In recent months, however, this strategy of global energy dominance has shown signs of producing just the opposite: a kind of “coalition of the unwilling”, states that increasingly see no other prospect, despite traditional animosities, but to cooperate to oppose what they see as a US push to control the future security of their energy.
If the trend of recent events continues, it won’t be US-style democracy that is spreading, but rather Russian and Chinese influence over major oil and gas supplies.
Some in Washington are beginning to realize that important figures might have been too clumsy in recent public statements about both China and Russia, two nations whose cooperation in some form is essential to the success of the global US energy project.
Contrary to advice from older China hands, including former secretary of state Henry Kissinger, architect of president Richard Nixon’s 1972 opening to China, the White House denied visiting Chinese President Hu Jintao the honor of a full state dinner when he visited in April, serving instead a short “state lunch”. Hu was publicly humiliated by a well-known Falungong heckler at the White House press conference.
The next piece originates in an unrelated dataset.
θ-alumina by GGA-PBEsol -> atomic volume 9.4 A^3/atom [lab value: volume = 9.37 Å³/atom (diffraction)]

A few weeks later, Vice President Dick Cheney slapped Russian President Vladimir Putin with the most open attack on Russia’s internal human-rights policy as well as its energy policy in a speech in the Baltic state of Lithuania. There, Cheney declared of Russia, “The government has unfairly and improperly restricted the rights of her people.” He accused Russia of energy “intimidation and blackmail”. Some days later, Secretary of State Condoleezza Rice reiterated that Russia should be “pressed” on democratic reforms. Rice also slapped China in the face in March during a trip to Southeast Asia, calling China a “negative force” in Asia.
Curiously, Washington has repeatedly accused China of “not playing by the rules”, in terms of its oil politics, declaring that China is guilty of “seeking to control energy at the source”, as though that had not been US energy policy for the past century.